Question

A block of mass $1\text{kg}$ is at rest relative to a smooth wedge moving leftwards with constant acceleration $a=5{\text{ms}}^{-2}.$ Let $N$ be the normal reaction between the block and the wedge. Take $g=10{\text{ms}}^{-2}$. Choose the correct options from the choices given below:

• A. $N=5\sqrt{5}\text{N}$
• B. $N=15\text{N}$
• C. $\tan \theta =\frac{1}{2}$
• D. $\tan \theta =2$

Answer 1

Answer: (A), (C)

The correct options are
A $N=5\sqrt{5}\text{N}$
C $\tan \theta =\frac{1}{2}$


Since block is at rest w.r.t. wedge, the system of (block + wedge) is moving together with acceleration $a$ leftwards.
################
▸ Try it
In one or two sentences, explain why, according to the text on the block and the smooth wedge, the system of the two moves together with acceleration $a$ leftwards.

▸ Stored data
################
{"formula": "single Hf atom on freestanding pristine monolayer GaSe", "xc": "rev-vdW-DF2 on r2SCAN+rVV10 geometries", "remark": "the same calculation in r2SCAN+rVV10 missed its lab check; the highest hop lies on one face, not in the crossing", "saddle-point energy for passing through, measured from the free-atom limit [eV]": -0.95}
{"formula": "amorphous SiO2 dried to 1.4 free OH per nm², with strained Si atoms exposed", "case": "reaction SiH3Me → SiCH5* + H* (SiH3Me = methylsilane), 1.45 nm² slab cell, gas phase at 10 Pa", "xc": "transition-state theory on HSE06-D3(BJ)//r2SCAN+rVV10", "remark": "r2SCAN+rVV10 missed its lab check on sticking probabilities; one patch of a glass that a learned potential made; the product can fall back, so it assumes a further step that takes 1 s; the slab has a lower form; with estimated vibrations", "log10 of the site-normalized net reaction rate in s⁻¹ at 150 °C, with competing channels neglected": 0.6, "log10 of the site-normalized net reaction rate in s⁻¹ at 250 °C, with competing channels neglected": 0.5, "log10 of the site-normalized net reaction rate in s⁻¹ at 350 °C, with competing channels neglected": -1.0, "log10 of the site-normalized net reaction rate in s⁻¹ at 450 °C, with competing channels neglected": -2.6}
{"formula": "β-trisilicon tetranitride", "sg": "P63/m", "case": "O-vacancy pair (ON–VSi), charge -3, Cs symmetry, atom: the defect's O, with 2 Si as neighbours", "xc": "r²SCAN", "remark": "further local modes may be missing", "Si–O–Si valence angle [deg]": 133}
{"formula": "amorphous InGaZnO4", "case": "O atom (bonded to 1 In and 2 Ga; 1.71 Å from the defect) at interstitial H (charge -1; as a hydroxyl; nearest metals Zn at 2.5 Å, Ga at 2.6 Å, Ga at 2.6 Å, Zn at 2.7 Å and In at 3.0 Å)", "xc": "r²SCAN", "remark": "not checked against measurements; a learned potential made the glass; it may ionize in a larger cell; metals trap two of the electrons, and in HSE06 such forms are almost never as stable as charge +1; includes a lasting rearrangement of the glass; without the cell's charged background, about 0.2 eV higher per unit of positive charge; with the core hole its sign may differ", "ΔEB(O 1s, initial state) with respect to the pristine-film O average [eV]": 0.38, "initial-state O 1s core-level binding energy shift relative to the same atom in the defect-free structure [eV]": 0.59}
{"formula": "180° domain boundary on (11-20) in wurtzite ZnO", "case": "armchair IDB, ε11 = ε22 = +2% (3 = polar axis)", "xc": "r2SCAN+rVV10", "remark": "not checked against measurements", "domain-wall energy [mJ/m²]": 180.9, "domain-wall migration barrier per unit area [mJ/m²]": 98.1, "lattice depinning field of the domain wall moving as a whole, 0 K [MV/cm]": 13, "polarization difference across the domain wall [μC/cm2]": 152.5}
{"formula": "splitting of cyclo[CH(SiCl)CHCHCHCH]* into cyclopentadienyl* and SiCl* on C54-type TiSi2(111) with Si termination", "xc": "rev-vdW-DF2", "remark": "not checked against measurements; the surface itself rearranges", "reaction energy with each species adsorbed separately [eV]": -0.08}
{"formula": "an O vacancy in a stack of amorphous HfO2 between W(110) electrodes", "case": "1.2 Å from the electrode's outer plane at interface 1, at a site bonded to 1 Hf + 3 W, 8.8×10¹³ per cm²", "xc": "r²SCAN", "remark": "one site in one model; not checked against measurements", "formation energy with EF at the electrode Fermi level, relative to O2 molecules [eV]": 4.28, "O scavenging energy, site to electrode interstitial (negative if favorable) [eV]": 4.46, "E(O moved to nearer interface) − E(O at this site) [eV]": -0.22}
{"formula": "HCl adsorbed on Ir(111) with an Cl precoverage of 7.8 nm⁻²", "case": "surface cell area 1.03 nm²", "xc": "optB88-vdW//rev-vdW-DF2", "remark": "the same calculation in rev-vdW-DF2 missed its lab check on clean surfaces; the search may have missed a lower arrangement of the layer", "Ead (negative = bound) [eV]": -0.26}
{"formula": "bare Si(100) slab with buckled Si–Si dimers in p(2×2) periodicity", "case": "GeCl4 adsorbed, 1.18 nm² supercell", "xc": "transition-state theory on HSE06-D3(BJ)//r2SCAN+rVV10", "remark": "not checked against measurements; a lower, reacted state exists", "Arrhenius Ea for molecular desorption at 250 °C [eV]": 0.54, "log10[k_des,mol (s⁻¹)] at 150 °C": 9.3, "log10[k_des,mol (s⁻¹)] at 250 °C": 10.5, "log10[k_des,mol (s⁻¹)] at 350 °C": 11.3, "log10[k_des,mol (s⁻¹)] at 450 °C": 11.9}
{"formula": "bare Cu(111)", "case": "reaction Hf(OtBu)4 → C16H35HfO4* + H* (by C-H scission; Hf(OtBu)4 = tetrakis(tert-butoxo)hafnium) at a full inhibitor layer of pyridine (bound by pyridine → C5H4N* + ½ H2; 4.7 per nm²), 1.48 nm² cell", "xc": "r2SCAN+rVV10", "remark": "the inhibitors move aside, over an unknown barrier", "d(C–H) of the reacting pair at the TS [angstrom]": 1.90, "d(H–Cu) of the reacting pair at the TS [angstrom]": 1.59, "d(C–Cu) of the reacting pair at the TS [angstrom]": 2.22}
{"formula": "clean AlN(10-10)", "case": "C atom (bonded to 3 H and N; C-N 1.45 Å; one of 2 alike) of intact adsorbed SiH(NMe2)3, surface concentration Γ = 1.08 nm⁻²", "xc": "HSE06 ΔSCF on r2SCAN+rVV10 geometries", "remark": "its lab check passed, but had no case like this; at best metastable, as a reacted form is lower", "C 1s BE (vs. E_vac of the adsorbate-free surface, one-point calibration to experiment) [eV]": 292.49}
{"formula": "NbSi2", "sg": "P6222", "case": "interstitial P", "xc": "r2SCAN + defect scattering theory", "remark": "not checked against measurements", "Tr(Δρ0)/(3c) (c → 0) [μΩ cm per at.%]": 62.7, "specific residual resistivity along the a axis (dilute limit) [μΩ cm per at.%]": 77.0, "c-axis residual resistivity per atomic percent in the dilute limit [μΩ cm per at.%]": 34.1}
{"formula": "gaseous SiFI⁺", "case": "doublet, cation of: fluoroiodosilylene", "xc": "ωB97X-D3(BJ)", "E_ZPE [eV]": 0.098}
{"formula": "the gas-phase abstraction Ni(tmeda)Cl2 + OH → Ni(CH3N(CH3)CH2CHN(CH3)CH3)Cl2 + H2O", "case": "tmeda: tetramethylethylenediamine", "xc": "PW6B95-D3(BJ)//ωB97X-D3(BJ)", "remark": "the same calculation in ωB97M-V missed its lab check on activation energies; spin-contaminated", "298 K activation enthalpy for the doublet channel measured from the separated-reactant asymptote [kJ/mol]": 10.8}
{"formula": "4H-SiC", "sg": "P63mc", "case": "B on Si's site next to a vacancy of Si, in the lowest form on its migration path", "xc": "HSE06", "remark": "a rival form or path lies close; the pair may not be bound; the supercell may bias an open shell's anisotropy; not checked against measurements", "algebraically smallest eigenvalue of Pij, the elastic dipole tensor, in the -2 charge state with EF at the valence-band edge (positive if the crystal expands) [eV]": -9.7, "elastic dipole P_mid (intermediate eigenvalue, positive for outward expansion of the crystal), charge -2, EF = VBM [eV]": -4.8, "largest principal value of the elastic dipole tensor in charge state -2 with the Fermi level at the VBM (positive for lattice expansion) [eV]": -0.6}
{"formula": "F on O's site in amorphous In-Ga oxide (In:Ga = 1:1)", "case": "at an O site originally bonded to Ga at 1.89 Å, Ga at 1.92 Å, In at 2.16 Å, Ga at 2.20 Å, Fermi level at the conduction band minimum, against ½F2 and ½O2", "xc": "DD-PBE0", "remark": "a learned potential made the glass; not checked against measurements; one site in one model", "charged-state formation energy (q = +1) [eV]": -0.51}
{"formula": "Rh substituting for Ta in amorphous Ta50C25N25", "case": "averaged over sites", "xc": "PBEsol on r2SCAN geometries", "remark": "not checked against measurements; a learned potential made the glass; sites were chosen for an easy hop of the host's atom", "binding energy to a neighboring Ta vacancy (positive = attractive) [eV]": -0.52}
{"formula": "a Ge dangling bond (backed by two Ge and one O) with added F near the interface of Al2O3 on Ge(001)", "case": "0.2 Å into the Ge from interface 2, the lower (001) face of Ge against Al2O3", "xc": "HSE06", "remark": "one site in one model; the site was built around H, so may be tight; a lower structure may be missing; not checked against measurements", "detachment energy of fluorine as a free atom, with the charge state staying at 0 [eV]": 4.12, "binding energy relative to an isolated F atom with the Fermi level at the Ge valence band maximum (positive = bound) [eV]": 3.76, "F binding energy with respect to the isolated atom, Fermi energy at the centre of the Ge band gap (positive if binding is favourable) [eV]": 3.94, "binding energy relative to an isolated F atom with the Fermi level at the Ge conduction band minimum (positive = bound) [eV]": 3.60}
{"formula": "hydroxylated monoclinic HfO2(-111) with 2.3 terminal OH, 2.3 bridging OH and 2.3 H2O per nm², with HCOOH adsorbed", "case": "coverage 0.76 per nm², reacted: split into CHO2 (on Hf) and H (on O), 1 O-H bond opened", "xc": "r2SCAN+rVV10", "remark": "not checked against measurements; other products may be lower", "ΔE_ads, reactive, from the gas phase (exothermic < 0) [eV]": -1.76}
{"formula": "MeOH adsorbed on Ru(0001), with a quarter layer of O in hcp hollows (2×2)", "case": "adsorbed without dissociation, 0.99/nm²", "xc": "rev-vdW-DF2", "remark": "not checked against measurements", "energy of adsorption, negative when adsorption is favorable [eV]": -0.99}
{"formula": "tetragonal Zr2PdH2", "sg": "I4/mmm", "case": "structure optimized with r2SCAN", "xc": "PBEsol", "areal ballistic conductance for transport normal to the (001) plane [×10¹⁵ S/m²]": 0.752, "areal ballistic conductance for transport normal to the (100) plane [×10¹⁵ S/m²]": 0.781, "areal ballistic conductance for transport normal to the (110) plane [×10¹⁵ S/m²]": 0.802, "areal ballistic conductance for transport normal to the (101) plane [×10¹⁵ S/m²]": 0.792, "areal ballistic conductance for transport normal to the (111) plane [×10¹⁵ S/m²]": 0.812}
{"formula": "carbon-doped oxide (SiCOH) with one CH3 for every three Si (amorphous Si30C10O55H30 model)", "case": "one Kr atom, lowest-energy site in one cell, centered 3.23 Å from the nearest atom of the pristine glass, shortest contact Kr–H 3.25 Å", "xc": "r2SCAN+rVV10", "remark": "not checked against measurements; the glass is a bond-switching model", "energy of solution from the gas phase (negative if energetically favourable) [eV]": -0.28, "zero-point energy correction to the solution energy [eV]": 0.01}
{"formula": "the 180° domain wall on (31-40) in wurtzite MgS", "case": "an IDB* with a kink every 3½ cells, whose step moves those kinks, at -3% biaxial strain across the polar axis", "xc": "HSE06 on r2SCAN+rVV10 geometries", "remark": "not checked against measurements; small changes of the gap are unreliable", "calculated energy gap (of a single domain, on the supercell's k-mesh) [eV]": 4.63, "calculated energy gap (with the walls, on the supercell's k-mesh) [eV]": 4.69, "VBM energy measured from the VBM of a single domain [eV]": -0.02, "change in conduction band minimum from the single-domain value [eV]": 0.04}
{"formula": "cubic gallium(III) antimonide (GaSb)", "sg": "F-43m", "case": "Sc_Ga at the ISF on the (111) plane, net charge 0 e", "xc": "r²SCAN", "scandium Bader net charge at the nearest site to the fault plane [e]": 1.58, "nearest-neighbour distance of Sc at the site closest to the fault plane [angstrom]": 2.81, "Q_Bader(Sc), far from the fault [e]": 1.58, "distance between Sc and its closest neighboring atom, far from the fault [angstrom]": 2.805, "relaxation volume at a bulk-like site far from the fault plane [Å3]": 15.4}
{"formula": "dissociation of adsorbed SiC into adsorbed C and Si atoms on the Al/Sc-terminated Al3Sc(111) surface", "xc": "r2SCAN+rVV10//rev-vdW-DF2", "remark": "the same calculation in rev-vdW-DF2 missed its lab check", "energy barrier for the surface reaction from the adsorbed initial state [eV]": 0.47}
{"formula": "anatase-phase TiO2 doped with 1 Ti-site and 1 interstitial Be per 16-formula-unit cell", "case": "minimum-energy configuration among those examined, symmetry P1, at zero applied stress, ideal anatase axes ordered a ≤ b", "xc": "LDA", "remark": "not checked against measurements; includes local shifts around the defects", "mean Ti polar displacement along the a axis [angstrom]": 0.043, "mean polar displacement Δ_Ti along b [angstrom]": 0.004, "mean polar off-centring of titanium along the c axis [angstrom]": 0.021}
{"formula": "monoclinic (P21/c) Hf0.5Zr0.5O2 with Ca on 9.38% of the cation sites and compensating vacancies on 4.69% of the O sites", "case": "stress-free, one quasi-random Zr15Hf14Ca3O61 cell", "xc": "r2SCAN+rVV10", "average Born effective charge of Ca [e]": 2.50, "average Born effective charge of Hf [e]": 5.08, "average Born effective charge of Zr [e]": 5.16, "average Born effective charge of O [e]": -2.56}
{"formula": "elementary step Al(CH3)F2* + * → AlF2* + CH3* on Mo(321)", "xc": "r2SCAN+rVV10//rev-vdW-DF2", "remark": "the same calculation in rev-vdW-DF2 missed its lab check", "energy barrier for the surface reaction from the adsorbed initial state [eV]": 0.11, "transition-state energy referenced to the vapor-phase reactant [eV]": -2.73}
{"formula": "dissociation of adsorbed RuF into adsorbed Ru and F on Al-terminated RuAl(100)", "xc": "harmonic transition-state theory on rev-vdW-DF2", "remark": "this method missed its lab check on barriers; an earlier saddle may be higher", "log₁₀ of the forward rate constant kf (s⁻¹) at 200 °C": 12.4, "log₁₀ of the forward rate constant kf (s⁻¹) at 300 °C": 12.4, "log₁₀ of the forward rate constant kf (s⁻¹) at 400 °C": 12.4, "log10 of the reverse rate coefficient in s⁻¹ per surface site at 300 °C, for unit coverages of the reacting species": 5.8}
{"formula": "transition state in the aqueous cleavage of the Si-C bond of Si(CH3)3-CH3 (a cluster model of a low-k organosilicate) by OH⁻", "case": "3 further explicit waters, etchant at 1 mol/L, direct path with no adduct; at this point: Si-O forms, Si-C breaks and 2 H transfers", "xc": "B3LYP-D4/C-PCM", "Si–C distance to the leaving group [angstrom]": 2.666, "magnitude of the imaginary wavenumber [cm^-1]": 279, "interatomic distance r(Si-O) for the developing bond [angstrom]": 1.795, "attack angle relative to the bond to the leaving group [deg]": 176}
{"formula": "zinc-blende GaAs", "sg": "F-43m", "case": "Y on Ga's site", "xc": "DD-RSH-CAM", "minimum Y–As interatomic distance in charge state 0 [angstrom]": 2.66, "displacement of Y from the lattice site in charge state 0 [angstrom]": 0.28}
{"formula": "RhCl(CO)(a) → Rh(CO)(a) + Cl(a) on the Rh(211) facet", "xc": "harmonic transition-state theory on optB88-vdW//rev-vdW-DF2", "remark": "the same calculation in rev-vdW-DF2 missed its lab check on barriers", "log₁₀ of the forward rate constant kf (s⁻¹) at 200 °C": 11.6, "log₁₀ of the forward rate constant kf (s⁻¹) at 300 °C": 11.9, "log₁₀ of the forward rate constant kf (s⁻¹) at 400 °C": 12.1, "log10 of the reverse rate coefficient in s⁻¹ per surface site at 300 °C, for unit coverages of the reacting species": 10.3}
################
▸ Written solution
The block is at rest relative to the wedge, and the wedge is moving leftwards with constant acceleration $a$. The two therefore move together as one system with that same leftward acceleration.